Nurmagomedov — who turned 30 on Thursday — appeared just as confident as McGregor, albeit not as colorful. In response to a question about McGregor’s one-time foe Floyd Mayweather Jr., the Russian equated himself to the fellow unbeaten fighter.
“I am the Floyd Mayweather of MMA,” he said.
Nurmagomedov vs. McGregor is widely considered the biggest fight MMA can put together right now. Although the Dublin native hasn’t competed in the octagon since claiming the lightweight title at Madison Square Garden in November 2016 — and faced Mayweather in a megabucks boxing match last August — he remains the star attraction in combat sports.
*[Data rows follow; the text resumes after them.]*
Relaxed structures: In0.9375Al0.0625As0.9375Sb0.0625/In0.6875Al0.3125As0.75Sb0.25 on GaSb(001)

Each layer is strained to the substrate's lattice, and an alloy is one quasirandom cell.

A superlattice of the two layers (Al7As41In41Sb7), relaxed in r2SCAN:
96
Lattice="8.6394 0 0 0 8.6394 0 0 0 36.2262" pbc="T T T"
In 0.036 4.324 0.801
In 4.28 4.347 0.782
In 4.288 8.603 0.768
In 0.03 8.624 0.866
As 2.167 4.334 2.331
As 6.469 4.329 2.252
As 6.442 8.62 2.301
As 2.198 8.617 2.367
In 2.205 2.174 3.824
In 6.434 2.177 3.776
In 6.452 6.452 3.816
In 2.186 6.458 3.873
As 8.628 2.159 5.231
As 8.625 6.477 5.307
As 4.332 2.258 5.388
As 4.334 6.371 5.407
In 8.635 0.032 6.761
Al 4.325 4.31 6.797
In 8.636 4.285 6.765
In 4.326 8.638 6.799
As 2.252 4.293 8.183
As 6.389 4.292 8.185
As 2.145 0.022 8.274
As 6.496 0.022 8.279
In 2.105 6.453 9.704
In 6.54 6.452 9.694
In 2.188 2.181 9.793
In 6.456 2.182 9.785
As 4.329 2.152 11.346
As 8.635 2.18 11.267
As 8.635 6.456 11.269
Sb 4.33 6.489 11.352
In 8.628 0.004 12.768
In 8.627 4.312 12.811
In 4.34 4.227 12.94
In 4.341 0.094 12.975
As 2.126 4.295 14.346
As 2.099 0.025 14.357
As 6.553 0.023 14.42
As 6.523 4.297 14.41
In 2.13 6.473 15.819
In 2.099 2.168 15.883
In 6.524 6.472 15.911
In 6.552 2.168 15.965
As 4.29 2.152 17.339
As 4.287 6.492 17.314
As 0.053 6.4 17.448
As 0.047 2.24 17.528
Al 0.116 4.346 18.841
In 4.24 4.332 18.819
In 4.221 8.633 18.845
In 0.095 8.615 18.941
As 2.079 4.339 20.327
Sb 6.574 4.358 20.342
As 2.194 8.629 20.514
Sb 6.44 8.61 20.501
In 2.153 2.231 21.927
In 2.17 6.414 21.973
In 6.467 2.22 22.081
In 6.451 6.425 22.188
As 0.028 2.192 23.496
As 4.276 2.308 23.526
As 4.25 6.354 23.642
As 0.053 6.459 23.561
In 4.245 0.061 24.943
In 0.081 0.031 24.982
Al 4.297 4.277 25.024
In 8.637 4.3 25.069
As 2.272 4.204 26.429
As 2.173 0.135 26.541
As 6.348 4.293 26.492
Sb 6.471 0.013 26.618
In 2.241 6.456 27.817
Al 2.179 2.212 27.889
Al 6.356 6.327 27.928
Al 6.462 2.302 27.998
As 4.279 2.194 29.24
As 0.048 2.308 29.261
As 4.365 6.452 29.348
Sb 8.579 6.355 29.377
In 4.265 0.037 30.775
In 0.067 0.131 30.79
In 4.229 4.287 30.849
Al 0.123 4.186 30.878
As 2.166 0.018 32.363
Sb 6.481 0.046 32.435
As 2.074 4.282 32.369
Sb 6.574 4.258 32.371
In 2.151 2.143 33.934
In 2.119 6.479 33.875
In 6.51 6.454 34.056
In 6.474 2.173 34.177
As 4.269 6.466 35.44
As 4.248 2.164 35.543
As 0.047 6.492 35.528
As 0.059 2.136 35.565
Relaxed structures: MnNb2Se6

In MnNb2Se6, every Mn atom was replaced by Fe, Ni or Zn. Each began in the structure of MnNb2Se6, and the atoms and the lattice relaxed within its symmetry.

MnNb2Se6 (C2/m), spin-polarized, not the ground state, relaxed in r2SCAN+rVV10:
{"group": "C2/m", "cell": {"a": 12.745, "b": 3.407, "c": 10.433, "beta": 117.66}, "sites": [["Mn", "2a", 0, 0, 0], ["Nb", "4i", 0.1759, 0.5, 0.2872], ["Se", "4i", 0.0029, 0, 0.2338], ["Se", "4i", 0.1614, 0.5, 0.5401], ["Se", "4i", 0.2131, 0, 0.1221]]}

FeNb2Se6 (C2/m), spin-polarized, unstable to distortion according to a learned potential, relaxed in r2SCAN+rVV10:
{"group": "C2/m", "cell": {"a": 12.764, "b": 3.401, "c": 10.394, "beta": 118.76}, "sites": [["Fe", "2a", 0, 0, 0], ["Nb", "4i", 0.1726, 0.5, 0.2832], ["Se", "4i", 0.0005, 0, 0.2301], ["Se", "4i", 0.1625, 0.5, 0.5404], ["Se", "4i", 0.2121, 0, 0.1207]]}

ZnNb2Se6 (C2/m), relaxed in r2SCAN+rVV10:
{"group": "C2/m", "cell": {"a": 12.748, "b": 3.394, "c": 10.522, "beta": 116.01}, "sites": [["Nb", "4i", 0.1887, 0.5, 0.2913], ["Se", "4i", 0.0157, 0, 0.2415], ["Se", "4i", 0.1577, 0.5, 0.535], ["Se", "4i", 0.2256, 0, 0.1289], ["Zn", "2a", 0, 0, 0]]}
Relaxed point defects in Cs8As21Sb3Mg32 (P4mm)

Each is one defect in a periodic cell, named by the atoms that it adds and removes. Nearby atoms may have rearranged, and its site needn't be the most stable one. Unless it was free, the lattice is the bulk crystal's, which may come from another functional.

One Mg vacancy (As21Cs8Mg31Sb3, charge -1, atomic moments summing to 0.4 μB), relaxed in r2SCAN:
63
Lattice="0 0 10.9305 12.7474 0 0 0 12.7474 0" pbc="T T T"
Sb 6.39 0.037 2.241
Sb 0.038 6.389 2.241
As 3.162 3.161 2.271
Sb 6.263 6.263 2.26
As 9.607 3.16 2.47
As 9.522 9.521 2.475
As 3.161 9.606 2.47
As 12.727 12.726 2.457
Mg 1.628 1.627 3.685
Mg 4.812 1.892 3.737
Mg 1.893 4.811 3.736
Mg 11.191 1.582 3.796
Mg 7.968 4.671 3.828
Mg 11.187 4.73 3.801
Mg 4.672 7.967 3.828
Mg 11.114 7.973 3.815
Mg 7.974 11.113 3.815
Mg 11.138 11.137 3.789
Mg 1.583 11.19 3.796
Mg 4.731 11.186 3.801
Mg 8.048 1.592 3.852
Mg 1.594 8.047 3.852
Mg 7.952 7.951 3.859
As 3.189 0.027 5.455
As 6.488 3.11 5.52
As 0.028 3.188 5.455
As 9.554 6.354 5.484
As 3.111 6.487 5.52
As 6.355 9.552 5.484
As 12.709 9.583 5.492
As 9.585 12.707 5.492
Mg 4.782 4.781 6.902
Mg 1.609 1.608 7.116
Mg 4.815 1.591 7.114
Mg 11.179 1.596 7.141
Mg 1.592 4.814 7.113
Mg 11.162 4.757 7.149
Mg 1.597 11.178 7.141
Mg 4.758 11.161 7.15
Mg 7.983 1.567 7.168
Mg 7.966 4.735 7.165
Mg 7.942 7.94 7.172
Mg 1.568 7.982 7.168
Mg 4.736 7.965 7.165
Mg 11.132 7.954 7.163
Mg 7.955 11.13 7.164
Mg 11.147 11.146 7.174
As 3.219 3.218 8.38
As 6.33 6.329 8.421
As 0.007 0.006 8.472
As 9.588 3.164 8.496
As 12.719 6.365 8.478
As 9.542 9.54 8.492
As 3.165 9.586 8.496
As 6.366 12.717 8.479
Cs 6.305 3.155 10.8
Cs 3.157 6.301 10.8
Cs 3.129 0.034 10.91
Cs 9.626 0.028 10.909
Cs 0.033 3.128 10.91
Cs 9.583 6.314 10.858
Cs 0.032 9.624 10.908
Cs 6.314 9.581 10.859
Relaxed crystal structures

La11Rh4Ga9 (Cmmm), relaxed in r2SCAN:
{"group": "Cmmm", "cell": {"a": 14.386, "b": 21.518, "c": 3.858}, "sites": [["La", "2a", 0, 0, 0], ["La", "4g", 0.3104, 0, 0], ["La", "4i", 0, 0.1667, 0], ["La", "4i", 0, 0.3754, 0], ["La", "8p", 0.2409, 0.173, 0], ["Rh", "8q", 0.1624, 0.3957, 0.5], ["Ga", "2c", 0.5, 0, 0.5], ["Ga", "8q", 0.0958, 0.2698, 0.5], ["Ga", "8q", 0.1521, 0.067, 0.5]]}

BaLa2Ru (Pmmn), relaxed in r2SCAN:
{"group": "Pmmn", "origin": 2, "cell": {"a": 4.391, "b": 5.535, "c": 12.764}, "sites": [["Ba", "2a", 0.25, 0.25, 0.1093], ["La", "2a", 0.25, 0.25, 0.4346], ["La", "2a", 0.25, 0.25, 0.7284], ["Ru", "2b", 0.25, 0.75, 0.384]]}

BaLa2Ru (R-3m), relaxed in r2SCAN:
{"group": "R-3m", "cell": {"a": 4.225, "c": 30.907}, "sites": [["Ru", "3a", 0, 0, 0], ["Ba", "3b", 0, 0, 0.5], ["La", "6c", 0, 0, 0.286]]}

La2Ru (R-3m), no spin, relaxed in r2SCAN:
{"group": "R-3m", "cell": {"a": 4.243, "c": 17.999}, "sites": [["Ru", "3a", 0, 0, 0], ["La", "6c", 0, 0, 0.2536]]}

La4Ru (C2/m), relaxed in r2SCAN:
{"group": "C2/m", "cell": {"a": 13.131, "b": 4.257, "c": 6.427, "beta": 105.73}, "sites": [["Ru", "2a", 0, 0, 0], ["La", "4i", 0.6224, 0, 0.9055], ["La", "4i", 0.1309, 0, 0.4233]]}

BaLa2Ru (Pmmn), relaxed in PBEsol:
{"group": "Pmmn", "origin": 2, "cell": {"a": 4.243, "b": 5.517, "c": 12.251}, "sites": [["Ba", "2a", 0.25, 0.25, 0.1043], ["La", "2a", 0.25, 0.25, 0.432], ["La", "2a", 0.25, 0.25, 0.7376], ["Ru", "2b", 0.25, 0.75, 0.3868]]}
Relaxed structures: ZrSiO4

In ZrSiO4, every Zr atom was replaced by Sn or Hf. Each began in the structure of ZrSiO4, and the atoms and the lattice relaxed within its symmetry.

SnSiO4 (I41/amd), relaxed in PBEsol (Quantum ESPRESSO):
{"group": "I4_1/amd", "origin": 2, "cell": {"a": 6.495, "c": 6.08}, "sites": [["O", "16h", 0, 0.0642, 0.6929], ["Si", "4a", 0, 0.25, 0.875], ["Sn", "4b", 0, 0.25, 0.375]]}
Relaxed structures from a DFT study of gaseous [AlF3]2; name: aluminium trifluoride dimer

They can include metastable forms and fragments. An ion may have rearranged or come apart. Learned potentials proposed many of the starting structures.

The neutral form of (AlF3)2 (2 Al and 6 F atoms, singlet), relaxed in ωB97X-D3(BJ):
8
pbc="F F F"
Al 1.342 0.211 0.161
F 1.852 0.92 1.543
F 0.105 -1.054 0.508
F 2.335 -0.267 -1.045
Al -1.342 -0.21 -0.161
F -2.341 0.264 1.042
F -0.106 1.057 -0.504
F -1.845 -0.921 -1.544

The cation of (AlF3)2 (2 Al and 6 F atoms, charge +1, doublet), relaxed in ωB97X-D3(BJ):
8
pbc="F F F"
Al 1.285 -0.018 -0.316
F 1.086 0.622 1.326
F 0.043 -1.295 -0.099
F 2.716 -0.177 -1.019
Al -1.316 -0.125 -0.036
F -0.83 0.546 1.532
F -0.139 0.861 -0.964
F -2.844 -0.413 -0.423

The anion of (AlF3)2 (2 Al and 6 F atoms, charge -1, doublet), relaxed in ωB97X-D3(BJ):
8
pbc="F F F"
Al 1.495 -0.032 0.269
F 1.608 0.649 1.793
F 1.846 -1.667 0.249
F 2.31 0.832 -0.908
Al -2.004 -0.239 0.035
F -2.631 1.319 0.183
F -0.22 0.088 -0.177
F -2.402 -0.949 -1.443

Relaxed structures: K2Be2AsP

One point defect at a time was put into K2Be2AsP: Be vacancy (next to 3 P); Be-on-As antisite. The perfect cell has 24 atoms. Its lattice was held, and the atoms relaxed.

K2Be2AsP (P-6m2), relaxed in PBEsol (Quantum ESPRESSO):
{"group": "P-6m2", "cell": {"a": 3.792, "c": 10.221}, "sites": [["As", "1c", "1/3", "2/3", 0], ["Be", "1d", "1/3", "2/3", 0.5], ["Be", "1e", "2/3", "1/3", 0], ["K", "2g", 0, 0, 0.2532], ["P", "1f", "2/3", "1/3", 0.5]]}

A neutral Be vacancy (next to 3 P) in K2Be2AsP (P-6m2), 24-atom cell, relaxed in PBEsol (Quantum ESPRESSO):
{"group": "P-6m2", "cell": {"a": 7.584, "c": 10.221}, "sites": [["As", "1a", 0, 0, 0], ["As", "3j", 0.5005, 0.001, 0], ["Be", "1e", "2/3", "1/3", 0], ["Be", "3j", 0.1666, 0.3332, 0], ["Be", "3k", 0.5012, 0.0023, 0.5], ["K", "2h", "1/3", "2/3", 0.2471], ["K", "6n", 0.3245, 0.1623, 0.261], ["P", "1f", "2/3", "1/3", 0.5], ["P", "3k", 0.1807, 0.3614, 0.5]]}

A neutral Be-on-As antisite in K2Be2AsP (P-6m2), 24-atom cell, spin-polarized, relaxed in PBEsol (Quantum ESPRESSO):
{"group": "P-6m2", "cell": {"a": 7.584, "c": 10.221}, "sites": [["As", "3j", 0.1674, 0.3348, 0], ["Be", "1c", "1/3", "2/3", 0], ["Be", "1e", "2/3", "1/3", 0], ["Be", "1f", "2/3", "1/3", 0.5], ["Be", "3j", 0.3311, 0.1656, 0], ["Be", "3k", 0.1667, 0.3334, 0.5], ["K", "2g", 0, 0, 0.2537], ["K", "6n", 0.5002, 0.0005, 0.2532], ["P", "1d", "1/3", "2/3", 0.5], ["P", "3k", 0.3333, 0.1667, 0.5]]}

Relaxed surfaces of CuBi (Pmma)

Miller indices refer to the conventional cell with roughly a = 5.2 Å, b = 4.2 Å, c = 8.0 Å. A slab's termination, or an adsorbate's site, needn't be the most stable one. Unless it was free, the lattice is the bulk crystal's, which may come from another functional.

A (001) slab (8 Bi and 8 Cu atoms), relaxed in r2SCAN+rVV10:
16
Lattice="4.217 0 0 0 5.12 0 0 0 27.4834" pbc="T T F"
Bi 0 3.84 7.246
Bi 2.108 1.28 7.693
Cu 2.108 3.84 9.109
Cu 0 0.002 9.718
Cu 0 2.558 9.718
Cu 2.108 1.28 10.353
Bi 2.108 3.84 11.776
Bi 0 1.28 12.22
Bi 0 3.84 15.264
Bi 2.108 1.28 15.707
Cu 2.108 3.84 17.131
Cu 0 2.562 17.765
Cu 0 5.118 17.765
Cu 2.108 1.28 18.375
Bi 2.108 3.84 19.791
Bi 0 1.28 20.237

Nurmagomedov’s perfect run, in which he has yet to lose a round in UFC competition, has been fueled by a relentless wrestling base and vicious ground striking. His strength is the perceived weakness of McGregor, a talented southpaw striker. Not that the Irishman showed much respect for it Thursday, of course.
“You’re going to be wrestling my knuckle out of your orbital bone,” McGregor said.
Dana White said the decision to keep Thursday’s event a media-only affair was to avoid a major incident, alluding to the April mess.
“We’ve had problems in New York,” he said. “I don’t want any problems in New York today.”
When not looking to provoke Nurmagomedov, McGregor liberally touted his new whiskey label, Proper No. Twelve. He even merged fight hype with pitching his booze, which is an official sponsor of UFC 229, with a zinger to close the presser.
“It’s on the canvas,” McGregor shouted with glee. “Like [Nurmagomedov’s] blood will be on the canvas.”